[Text block — start]

The Kan package started out as part of Anne Heyworth's thesis [Hey99], and was designed to compute induced actions of categories (see also [BH00]).

This version of Kan only provides functions for the computation of normal forms of representatives of double cosets of finitely presented groups, and is made available in support of the paper [BGHW06]. Existing methods for computing double cosets in GAP are described in [Lin91].

The package is loaded into GAP with the command

gap> LoadPackage( "kan" ); 

The package may be obtained as a compressed tar file kan-version.number.tar.gz by ftp from one of the following sites:

The package also has a GitHub repository at:

Some of the functions in the Automata package are used to compute word acceptors and regular expressions for the languages they accept.

The KBMag package is also used to compute a word acceptor of a group G when G has no finite rewriting system. If KBMag is not available (the user is not on a UNIX system, or the C-programs have not been compiled), the file will not be read, so methods for the functions detailed in section 2.4.1 will not be available.

Once the package is loaded, it is possible to check the installation is correct by running a test file of the manual examples with the following command. (The test file itself is tst/fulltest.tst or tst/parttest.tst, depending whether or not KBMag is available.)

gap> ReadPackage( "kan", "tst/testall.g" );
#I  Testing /Applications/gap/my-dev/pkg/kan/tst/fulltest.tst
#I  No errors detected while testing package kan

The information parameter InfoKan takes default value 0. When raised to a higher value, additional information is printed out.

Once the package is loaded, the manual doc/manual.pdf can be found in the documentation folder. The html versions, with or without MathJax, may be rebuilt as follows.

[Text block — finish]

According to the text on the Kan package for GAP, what is the default value of the information parameter InfoKan?

[Source material — start]

Simulation summary

tetragonal Ge$_{2}$HfNi (No. 129) was studied in MACE-MPA-0 (machine-learned potential), where its volume equals 16.1 Å³ per atom.
Within MACE-MPA-0 (machine-learned potential), hexagonal Al$_{3}$CrLa$_{2}$ (No. 194) is found to have a volume of 22.1 Å³ per atom.
Within r2SCAN, tetragonal Cu$_{2}$FePt (No. 119) is found to have a volume of 12.8 Å³ per atom.
Y4Ni2Si3Ge (Cm) was studied in PBEsol, where its volume equals 18.6 Å³ per atom.
Within PBEsol, TaNb3S8 (Immm) is found to have a volume of 19.8 Å³ per atom.
Within PET-OMat-S (machine-learned potential), cubic FeGeRuTi (No. 216) is found to have a volume of 13.2 Å³ per atom.
tetragonal CoMnS$_{2}$ (No. 115) was studied in rev-vdW-DF2, where its volume equals 16.1 Å³ per atom.
Within HSE06, TaNb2Ge6 (C222) is found to have a volume of 16.0 Å³ per atom.
Within r2SCAN, tetragonal Ag$_{5}$Au$_{3}$ (No. 119) is found to have a volume of 17.3 Å³ per atom.
rhombohedral Ag$_{3}$PtSr$_{12}$ (No. 148) was studied in PBEsol, where its volume equals 43.9 Å³ per atom.
orthorhombic Al$_{3}$CoHfNi$_{2}$Zr$_{2}$ (No. 38) was studied in BLYP, where its volume equals 16.4 Å³ per atom.
Within PBEsol, CaMgInZn4 (I-4m2) is found to have a volume of 18.8 Å³ per atom.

[Source material — finish]

> _Answer to this task_: The default value of InfoKan is 0.